Fact-checkers have repeatedly found the GOP accusations to be false. And Democrats maintain that McCarthy’s threats are just another of the many concessions he had to make to the conservative detractors who fought to deny him the gavel earlier in the month. 

“This is Kevin McCarthy once again catering to the most right-wing elements of his conference and doing the will of the former president as well,” Schiff said Monday in an interview with MSNBC. “It’s just a further destruction of our norms and, I think, deterioration of our democracy.”

Jeffries, in his letter to McCarthy, sought to distinguish between each party’s standards when it comes to committee evictions, noting that both Greene and Gosar were removed by a vote of the full House after revelations that they had promoted violence against Democrats. Both votes, Jeffries emphasized, had some Republican support.  

“This action was taken by both Democrats and Republicans given the seriousness of the conduct involved, particularly in the aftermath of a violent insurrection and attack on the Capitol,” Jeffries wrote. “It does not serve as precedent or justification for the removal of Representatives Schiff and Swalwell, given that they have never exhibited violent thoughts or behavior.”

In nominating the California Democrats, Jeffries went out of his way to force McCarthy’s hand. 

Under Intelligence Committee rules, rank-and-file members are limited to four cycles — a cap Swalwell has hit — meaning that Jeffries could have simply replaced Swalwell with a less controversial Democrat. Instead, he waived the term limit in order to force McCarthy to take the aggressive step of intervening to block Swalwell from the panel. Schiff, as ranking member, is exempt from the cap. 

It’s unclear when McCarthy will announce the expected decision to block the pair. The Speaker was in Florida on Monday for an annual gathering of GOP leaders.

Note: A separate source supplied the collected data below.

Crystal; Space group; System; Functional; Remark; Result
gallium nitride; -; defect pair of a fluorine interstitial and silicon on the gallium site; HSE06; "Si_Ga–F_i(+2) can rearrange into a lower defect; shallow levels aren't counted"; highest stable charge 2 e
cubic NiAsSe; P213, No. 198; (110) surface, top layer half a layer of Se, then Ni2AsSe; r2SCAN; -; work function 5.14 eV
triclinic antimony thiophosphate; P-1, No. 2; antimony self-interstitial; r2SCAN+rVV10 with HSE06 band edges; further charges may be stable; "zero phonon line (hole capture at charge -1) 1.45 eV; relaxation energy (hole capture at charge -1) 0.45 eV; emission peak if radiative (hole capture at charge -1) 0.99 eV; emission width at 300 K (hole capture at charge -1) 0.38 eV"
monoclinic La4N2Se3; C2/c, No. 15; vacant nitrogen site, at the chemical potential limit most favorable to the defect; r2SCAN+rVV10 with HSE06 band edges; further charges may be stable; "formation energy with Fermi level at valence band top (charge +3) -4.06 eV; formation energy with Fermi level at valence band top (charge +2) -2.99 eV; formation energy with Fermi level at valence band top (charge +1) -0.90 eV"
tetragonal Ag2GaBO4; I-4, No. 82; silicon on the gallium site, in equilibrium with the host's decomposition products; r2SCAN with HSE06 band edges; -; formation energy with Fermi level in mid gap 0.12 eV
Tm4O4(BO3)Cl; P21/c; Eu on Tm's site, site 4e at 0.32 0.61 0.78; r2SCAN with HSE06 band edges; -; "unpaired electrons outside 4f shells (charge +1) 5; unpaired electrons outside 4f shells (charge 0) 6; unpaired electrons outside 4f shells (charge -1) 7; unpaired electrons outside 4f shells (charge -2) 8"
orthorhombic BaMgTe2; Pnma, No. 62; potassium on the barium site; r2SCAN+rVV10 with HSE06 band edges; further charges may be stable; "unpaired electrons (charge 0) 1; unpaired electrons (charge -1) 0.00"
zircon-type hafnium silicate; -; migration of the tin interstitial, net charge 0; r2SCAN; The lowest form's or the saddle's largest moves, in the smaller cell and then in HSE06, add up to over 0.8 Å, so HSE06's value is less sure; "migration barrier (along [0 0 1]) 0.30 eV; upper bound on the migration barrier (in all three dimensions) 1.37 eV"
anatase titanium dioxide; I41/amd, No. 141; defect pair of nitrogen on the oxygen site and fluorine on the oxygen site; HSE06; "F_O–N_O(+8) may not be converged; the host may rearrange around N_O(+7); N_O(+7) may not be converged"; binding energy (positive if they attract) (F_O(+1) + N_O(+7) → F_O–N_O(+8)) -1.38 eV
monoclinic Cd2AsCl2; P21/c, No. 14; vacant chlorine site, site 4e, (x, y, z) = (0.42, 0.2, 0.92), μ limit with the lowest defect E_form; r2SCAN+rVV10 with HSE06 band edges; -; "formation energy with Fermi level at valence band top (charge +1) 0.01 eV; formation energy with Fermi level at valence band top (charge -1) 1.97 eV"
hexagonal NaMo3Se3; P63/m, No. 176; (11-20) surface, top layer Se (out of MoSe), then Se, Mo (out of MoSe) and Mo; r2SCAN; -; tensile surface stress averaged over directions -0.2 N/m
trigonal LaScNi2Ga2; P-3m1, No. 164; (0001) surface, top layer half a layer of La, then NiGa; r2SCAN; -; surface energy 1.21 J/m2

ωB97X-D3(BJ) gives gaseous Si(iBu)F2⁺ (singlet, cation of: difluoro(isobutyl)silicon) a distance from the silicon centre to a ligand carbon atom of 1.811 angstrom, a distance from the silicon centre to a ligand fluorine atom of 1.554 angstrom, a C–Si–F interatomic angle of 123 ° and a ∠F–Si–F of 112 °.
Computed values

[LAK] intermetallic NiCu (Cmmm) (remark: doubtful): density of states within about 0.2 eV of the Fermi energy = 0.830 states/eV per atom
[DFT (PBE)] LaGdO2Se (P3m1): magnetic moment per atom = 1.40 μ_B/atom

Calculated properties

- HgZn7S7Se in P3m1, trigonal: r²SCAN lowest ω_opt(Γ) (< 0 if imaginary) 18.72 cm-1
- Hf4PdGa in I422, tetragonal: r²SCAN V/N 20 Å³ per atom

Calculated properties

[r2SCAN meta-GGA] NaAlSbH [P6_3mc] (remark: without LO-TO splitting): highest phonon wavenumber at q = 0 (without LO–TO splitting) = 1680 cm-1
[MACE-MPA-0+D3(BJ) (machine-learned potential)] CsLiSnCl6 [P312]: elastic modulus C44 = 6.92 GPa, Poisson's ratio (Voigt–Reuss–Hill average) = 0.306, longitudinal sound velocity vl (polycrystalline) = 2.904 km s⁻¹, shear sound speed (polycrystalline) = 1.535 km s⁻¹, Debye characteristic temperature from elastic data = 161.1 K
[HSE06 hybrid DFT] Ag2Pd3Sn2 [R3m]: density of states within about 0.2 eV of the Fermi energy = 0.258 states/eV per atom
[r²SCAN+SOC] Be2Zn3CdSe3STe2 [P1]: energy relative to the composition-weighted average of Be2Zn3CdSe4Te2 and Be2Zn3CdS4Te2 in their P1 forms = 2.019 meV atom⁻¹
[DFT (PBEsol)] zinc monoarsenide (ZnAs) [Pbca] (remark: without LO-TO splitting): highest phonon wavenumber at q = 0 (without LO–TO splitting) = 252 cm-1
[EAM (force field)] MgPd5 [Cmmm]: V/N = 16 Å3/atom
[r2SCAN meta-GGA] zirconium(IV) sulfide (ZrS2) [I4/m] (remark: without LO-TO splitting): highest phonon wavenumber at q = 0 (without LO–TO splitting) = 396 cm-1 [measured: ZrS2 (1T trigonal (phase I), P-3m1): highest zone-centre phonon = 332.7 cm⁻¹ (powder, Raman scattering)]
[HSE06 hybrid DFT] Cu3Al5 [P2/m]: density of states within about 0.2 eV of the Fermi energy = 0.269 states/eV per atom
[PBEsol+SOC] SnMoO4 [I4_1md] (remark: not the ground state): density of states within about 0.4 eV of the Fermi energy = 0.263 states/eV per atom, maximum atom-resolved spin moment = 1.629 μB, maximum on-site orbital magnetic moment (absolute value) = 0.062 μB
[DFT (PBEsol)] Al5P2As2Sb [R3m] (remark: without LO-TO splitting): highest phonon wavenumber at q = 0 (without LO–TO splitting) = 444 cm-1
[r2SCAN meta-GGA] TaTi2SiC4 [P3m1], at 4.5 GPa: lowest optical phonon frequency at Γ (imaginary shown as negative) = 92.33 cm-1
[r2SCAN meta-GGA] HfTiRuPtSb2 [Cc], +2.4% uniaxial strain along [010], other dimensions held: ⟨dNN⟩ = 2.670 angstrom, minimum distance from Ti to its nearest neighbors = 2.634 angstrom, largest Ti–ligand distance in the first coordination shell = 3.262 angstrom
[DFT (PBEsol)] Rb2MgCl2Br2 [I4/mmm]: incompressibility = 21 GPa
[r2SCAN meta-GGA] K4AuI2Cl [P2/m] (remark: without LO-TO splitting): highest phonon wavenumber at q = 0 (without LO–TO splitting) = 141 cm-1
[r2SCAN meta-GGA] Li3TaSe4 [P-43m] (remark: doubtful): effective mass of electrons = 1.64 m0
[AM05] Bi3Sb3WO12 [R3]: computed Eg = 2.0 eV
With r²SCAN, we obtain for a Zn substitutional on Si in β-SiC (neutral defect with 2 unpaired electrons) (remark: rough, as its spin state depends on the k-points) a distance from Zn to C (the nearest C) of 1.97 Å, a stretching force constant between Zn and C (the nearest C) of 9.0 eV/Å², a distance from Zn to C (the 2nd to 4th nearest C) of 2.07 Å and a stretching force constant between Zn and C (the 2nd to 4th nearest C) of 2.2 eV/Å².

Calculated properties

When M-type hexaferrite PbFe12O19 is calculated with HSE06, the formation energy per atom is -1.70 eV/atom. We ran GLLB-SC on B1 barium monosulfide (on the r2SCAN+rVV10 structure) and found that its calculated band gap is 4.50 eV. Experimentally, it has a band gap of 3.81 eV (NaCl type, single crystal, 2 K, indirect, X conduction band to Gamma valence band). We ran revPBE+D3 on HgIn2Te4 (I-42m) and found that its C33 is 41.8 GPa, its C44 is 20.8 GPa and its C66 is 26.2 GPa. When it is measured, the C33 is 44.7 GPa (defect stannite, single crystal, 77 K, ultrasonic), the C44 is 21.4 GPa (defect stannite, single crystal, ultrasonic pulse superposition) and the C66 is 24.1 GPa (defect stannite, single crystal, 77 K or room temperature, ultrasonic pulse superposition). We ran PBEsol on K2PdSe10 (Pbam, no. 55) and found that its formation energy per atom is -0.38 eV/atom. We ran LDA on EuIn2As2 (P63/mmc, no. 194) and found that its V/N is 25.9 Å³ per atom. In experiments on EuIn2As2 (P63/mmc), the volume is 27.42 Å³/atom (90 K, diffraction). When β′-CuZn is calculated with r2SCAN0, the formation energy per atom is -0.14 eV/atom. Experiment gives it a formation enthalpy of -23.45 kJ/mol (β′, 298 K). We ran HSE06 on TiAu2 (I4/mmm, no. 139) and found that its formation energy per atom is -0.46 eV/atom. When Cs2SnP2Se6 (P21/c) is calculated with AM05, the calculated band gap is 1.87 eV. In experiments on Cs2SnP2Se6 (P21/c), the band gap is 2.06 eV (monoclinic).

According to HSE, O-site F in amorphous In-Ga mixed oxide ([In]:[Ga] = 2:1) (O site originally coordinated by Ga (1.83 Å) and two In (2.03, 2.11 Å), EF at the CBM, referenced to ½F2 and ½O2) (remark: a learned potential made the glass; not checked against measurements; one site in one model) has a formation energy (charge +1) of -0.98 eV.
Computed values

Cu(acac)2 adsorbed on Al-terminated θ-CuAl2(001) precovered with 2.7 CH3CH(CH2)CH3 per nm², 1.83 nm² cell, acac: acetylacetonate | rev-vdW-DF2 (remark: the surface itself rearranges; it may split as it lands; the search may have missed a lower arrangement of the layer) | longest Cu-O bond length within the adsorbate 2.22 Å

Simulation summary

When La<sub>2</sub>HfO<sub>5</sub> [#62] is calculated with r2SCAN, the average LO phonon energy is 63 meV.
Simulation summary

| crystal | space group | system | method | volume [Å³/atom] |
|---|---|---|---|---|
| Ta<sub>2</sub>Ga | I4/mmm, tetragonal | - | PBEsol | 16.7 |
| Rb2TlInTe2 | Pm | - | LDA | 38.4 |
| LaSe<sub>2</sub> | Immm, orthorhombic | (010) biaxial strain, ε = +0.75% | PBEsol | 28.6 |
| LaCo<sub>2</sub>BGe | I4mm, tetragonal | - | MACE-MPA-0 (machine-learned potential) | 15.6 |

First-principles data

When BSb (F-43m, No. 216) is calculated with r2SCAN meta-GGA, the calculated smallest direct gap is 2.830 eV. We ran DFT-LDA on a free-standing 2D crystal of orthorhombic PdS2 (3 layers thick) and found that its calculated smallest direct gap is 0.988 eV.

Simulation summary

When CuInSi2As4 (I-4) is calculated with r2SCAN, the least direct gap in r2SCAN, from whose bands the model starts is 0.91 eV.

When CaCuTeI (P-3m1) is calculated with r2SCAN, the least direct gap in r2SCAN, from whose bands the model starts is 1.94 eV.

Simulation summary

* ZrV2C (Cmcm), on the lattice of NbV2C: GGA-PBEsol EPC constant λ 0.351, electron mean free path at room temperature 4.644 nm
* ZnSnF<sub>6</sub> (zinc hexafluorostannate) (R-3, no. 148), biaxial ε<sub>∥</sub> = +1.5%, (0001) plane: r²SCAN+D3(BJ) calculated minimum direct band gap 4.667 eV
* Cd<sub>2</sub>ZrO<sub>4</sub> (Pbam, no. 55), lattice fixed to that of Ca<sub>2</sub>ZrO<sub>4</sub>: HSE calculated minimum direct band gap 2.917 eV
* chalcopyrite GaAlAs2 (I-42d): revM06 calculated band gap 3.32 eV
* ZnGa<sub>2</sub>SiAs<sub>2</sub>P<sub>2</sub> (Fmm2, no. 42): GGA-PBEsol calculated band gap 1.12 eV
* ScInAl<sub>2</sub>N<sub>4</sub> (C2/m, no. 12), biaxial ε<sub>∥</sub> = +1.6%, (100) plane: r²SCAN energy difference ΔE with respect to the unstrained lattice 8.409 meV/atom, mean in-plane normal stress in the tension-positive convention 8.379 GPa
* Ga<sub>4</sub>Te<sub>3</sub>SSe<sub>2</sub> (Cm, no. 8): GGA-PBEsol mean atomic volume 31.1 A^3/atom
* bcc sulfur hexafluoride (Im-3m, no. 229): r²SCAN+D3(BJ) (remark: without LO-TO splitting) ω<sub>max</sub>(Γ) 873 1/cm
* LaMn<sub>2</sub>AlGaC (P4mm, no. 99): HSE (remark: doubtful) compression modulus 91 GPa
* HfTiAl6 (P4/mmm): AM05 formation energy -0.38 eV per atom
* Sc<sub>2</sub>Se<sub>3</sub> (scandium(III) selenide) (Immm, no. 71), [010] axis strained uniaxially by +0.5%: SCAN+rVV10 energy difference ΔE with respect to the unstrained lattice 0.165 meV/atom, uniaxial stress (+ tensile, − compressive) 0.700 GPa
* In3As2Sb (Imm2): r²SCAN calculated band gap 0.00 eV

Calculated properties

Task: estimate the hybrid DFT (HSE06) result for ordered K$_{0.5}$Na$_{1.5}$TeO$_3$ (space group #147) (remark: doubtful: it includes the strain energy of another functional's geometry).
Answer: E$_{mix}$ (ref. K$_2$TeO$_3$ and Na$_2$TeO$_3$, both P-3) 23.62 meV atom⁻¹

Q: What does MACE-MPA-0 (machine-learned potential) give for the (001) surface of monoclinic GaAlO3 (space group C2/m) (16.7 Å film)?
A: The γ$_{surf}$ is 1.05 J/m².

Task: estimate the DFT (PBEsol) result for Ag$_6$Pb$_6$Au$_2$BiSb (space group #38).
Answer: average distance between Bi and its 6 nearest neighbours 3.243 Å

Task: estimate the PBE+D3(BJ) result for S substituting for P in Al2NP (space group R3m) (25% S).
Answer: unit-cell edge length a 3.415 Å, c-axis lattice parameter 17.41 Å, mean distance between the dopant and its 4 nearest neighbours 2.311 Å and relative change in volume per atom -1.328 %

Task: estimate the DFT-LDA result for a (001)-oriented surface of lanthanum yttrium oxide (LaYO$_3$) (space group #12) (11.4 Å film).
Answer: calculated band gap 3.53 eV

Task: estimate the DFT (PBEsol) result for ordered Hf$_{0.25}$Zr$_{0.25}$Ti$_{0.5}$O$_2$ (space group #1) (remark: doubtful: the pseudopotential, basis or grid may have caused an error).
Answer: atomic volume 10.8 Å3/atom

Q: What does DFT (r2SCAN) give for a (001)-oriented surface of Ru$_3$Co (space group #12) (9.1 Å film)?
A: The magnetic moment is 0.61 μB per atom.

Task: estimate the DFT-LDA result for a 2D sheet of BiSb$_3$Se$_2$Te$_4$.
Answer: EA 4.79 eV

Q: What does DFT (PBEsol) give for a (001)-oriented surface of W$_2$MoSi$_6$ (space group #21) (6.6 Å film)?
A: The work function φ is 4.32 eV.

Task: estimate the DFT (PBEsol) result for AuAgHg$_2$ (space group #25) (under -1.5% of biaxial strain in the (001) plane (on the ordered crystal's own axes)).
Answer: average DOS within approximately ±0.4 eV of the Fermi level 0.302 states/eV per atom

Task: estimate the DFT-LDA result for a (001)-oriented surface of Hf$_2$NbN$_3$ (space group #63) (4.5 Å film) (remark: doubtful: it includes the strain energy of another functional's geometry).
Answer: γ$_{surf}$ 1.88 J/m²

Task: estimate the DFT (PBEsol) result for Na2TaNbO6 (space group C2) (remark: doubtful).
Answer: electron effective mass 2.15 m₀

Task: estimate the vdW-DF-cx result for a Mg$_{\mathrm{Li}}$ center in rocksalt lithium hydride (1 in 27) (remark: doubtful).
Answer: substitution energy 1.93 eV

Task: estimate the HSE06@PBE result for the (10-10) surface of AgCl (space group P63mc) (3.6 Å film).
Answer: calculated direct band gap 3.293 eV
Measurements on bulk AgCl (Fm-3m) find a smallest direct gap of 5.15 eV (single crystal, direct transition at zone centre).

Task: estimate the DFT (PBE) result for the (10-10) surface of ZrTi2 (space group P6/mmm) (12.1 Å film) (remark: doubtful: it includes the strain energy of another functional's geometry).
Answer: γ$_{surf}$ 2.04 J/m²

Task: estimate the DFT (PBE) result for ZrSnSi$_2$O$_8$ (space group #119).
Answer: electron effective mass 0.43 m₀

A spokesman did not respond to a request for comment. 

Separately, the House Democratic Steering and Policy Committee is scheduled to meet this week to finalize the party’s committee rosters, including the expected move to put Omar, one of three Muslim lawmakers in Congress, on the Foreign Affairs panel, according to several sources familiar with the Democrats’ plans. 

The Minnesota Democrat, a Somali refugee, has been highly critical of the Israeli government and its supporters, particularly on issues related to human rights in Palestine, leading to charges of antisemitism. In one 2019 episode, Omar was forced to apologize after suggesting wealthy Jews are buying congressional support for Israel.

Unlike the Intelligence panel, the members of the Foreign Affairs Committee are chosen by each party and ratified by the full House, meaning McCarthy cannot unilaterally block Omar from taking her seat. Instead, GOP leaders are expected to remove her from the panel on the House floor, as was the case with Greene and Gosar.